Our Better World, an initiative of the Singapore International Foundation, is a non-profit organisation that focuses on telling stories of everyday people doing good. Their stories are mainly about Asia, with a large portion of it based in Singapore.
The following is a heart-warming tale of Mel who, after going through the school of hard knocks (literally and figuratively), found her path in life and took on the huge challenge to keep impressionable youngsters away from the dark alluring world of gangsterism while giving them a purpose through dance.
Mel, in her own words, is a “been there, done that already” ex-gangster who loved drugs before anything and anyone else.
Her journey has been tough, losing custody of 7 children and now working single-handedly to bring them back.
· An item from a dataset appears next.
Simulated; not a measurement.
{"formula": "Cu2ZnSnSe4", "space_group": "I-4", "property": "second-order optical susceptibility", "method": {"name": "r²SCAN perturbation theory to third order, for the electrons at low frequency with the ions held", "program": "The DFT code, with our own scripts for the figures over directions", "known_error": "The error of these figures isn't known, since our tests against measurement counted no such run."}, "notes": ["The response has local fields but no excitons, and keeps r²SCAN's own gap, which is about 0.1 eV on its k-mesh, though a mesh can miss the band edges.", "The remaining notes are on the crystal's structure and ground state.", "r²SCAN puts Cu's and Ag's filled d levels too high, so such a compound's gap is typically 0.6 to 1.1 eV too narrow, and can close."], "caution": "Some of these results are doubtful; see the notes after them.", "structure": {"cell": {"a": 5.7, "c": 11.378}, "sites": [["Cu", "2a", 0, 0, 0], ["Cu", "2c", 0, 0.5, 0.25], ["Zn", "2b", 0, 0, 0.5], ["Sn", "2d", 0, 0.5, 0.75], ["Se", "8g", 0.2333, 0.259, 0.1201]], "relaxed_in": "r²SCAN", "starting_structure": "a calculated one from the Materials Project"}, "values": {"powder_d_pm_per_V": null, "largest_d_with_pump_and_harmonic_polarised_alike_pm_per_V": null}, "ground_state": {"method": "r²SCAN", "program": "dft", "energy_above_hull_meV_per_atom": 6, "magnetic_order": "none"}, "notes_on_the_results": {"notes": ["This run failed a check, so its figures are only in these notes, as calculated, and aren't given as values. In r²SCAN the gap is only 0.08 eV, which is too small for us to rely on a response of third order. In r²SCAN the least direct gap is only 0.08 eV, which is too small for us to rely on a response of third order. The program's own bound on the numerical error of its third-order response, in r²SCAN, stayed over a quarter of the largest entry on the meshes that were tried.", "d = χ⁽²⁾/2 in pm/V, with x, y and z along a, b and c: d₁₄ = +266, d₃₁ = −18.4, and symmetry gives the rest.", "Kurtz and Perry's root mean square over orientations, as for a powder, is 225 pm/V. With the pump and its harmonic polarised alike, d reaches 307 pm/V, at θ = 55° from z and φ = −43° from x.", "The electrons' refractive index at low frequency is 3.686 for light polarised across c and 3.388 along it. Miller's ratio, the powder's d over the cube of the mean susceptibility of 11.9, is 0.134 pm/V.", "The k-points, the basis and the real-space grids leave an error of up to about 100% of the largest entry of χ⁽²⁾. That is the program's own bound, whose part from the k-points was 2 to 25 times the true error in our tests. Where copper's 3d shell is filled, it lies too high in r²SCAN, which tends to make the gap far too narrow, so the electrons' response may be several times too large.", "Spin–orbit coupling, which this response leaves out, closes the crystal's calculated gap, and if it closes the real one these values don't hold."]}, "run_times": {"this_property": ["r²SCAN DFPT Raman tensors and χ⁽²⁾ with their ground state, 2 runs (8 atoms, 8×8×8 k-mesh for the field's response in a reduced basis): 13 min (6×6×6 k-mesh) and 24 min (4×4×4 k-mesh) on 16 vCPUs."]}}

And she doesn’t stop there, she is reaching out to “upcoming gangsters” through dance, hoping to lead them away from the route she had taken.
“You go practise, I will come down and check,” Mel says.
And such is the commanding presence and clout she has with dance group Pluspoint, the boys immediately buckle down and get to practising.
Having spent some time with Mel’s family and the dancers, it is not difficult to understand and appreciate the respect they have for her.
She consistently gives so much of herself, and expects little in return.
Though she often works seven days a week as a customer service officer to make ends meet, and returns home dog-tired, her door is always open to the boys whom she has affectionately adopted as her own since starting the dance group in June 2012.
She may appear very stern and unafraid to raise her voice to chide the boys, but deep inside, she has a soft spot for them that’s evident through many small gestures.
Some evenings, she whips up a simple pot of noodles for them to dig into after dance practice at 10pm. The boys – always famished, it seems – often empty the pot in no time.
At other times, she sits down with them individually to offer a listening ear, dispensing advice as appropriate.
It seems easy for her to connect with these youths because of her own chequered past.
“An ex-gangster can always talk to a gangster,” she explains.
Two stints for drug possession in jail have matured Mel considerably.
Previously, fists and aggression were her weapons of choice to deal with conflict. Now, she has learnt to keep her temper in check and opts for more peaceful, diplomatic ways out of problems.
She attributes this largely to her newfound responsibility as mother, sister, role model, and informal mentor to the younger ones around her.
It has not been an easy journey, fighting her drug addiction, leaving an abusive relationship, having to fend single-handedly for her children, and now caring for the dancers under her charge.
But Mel never gives up and keeps on giving.
For this, she has earned my utmost respect.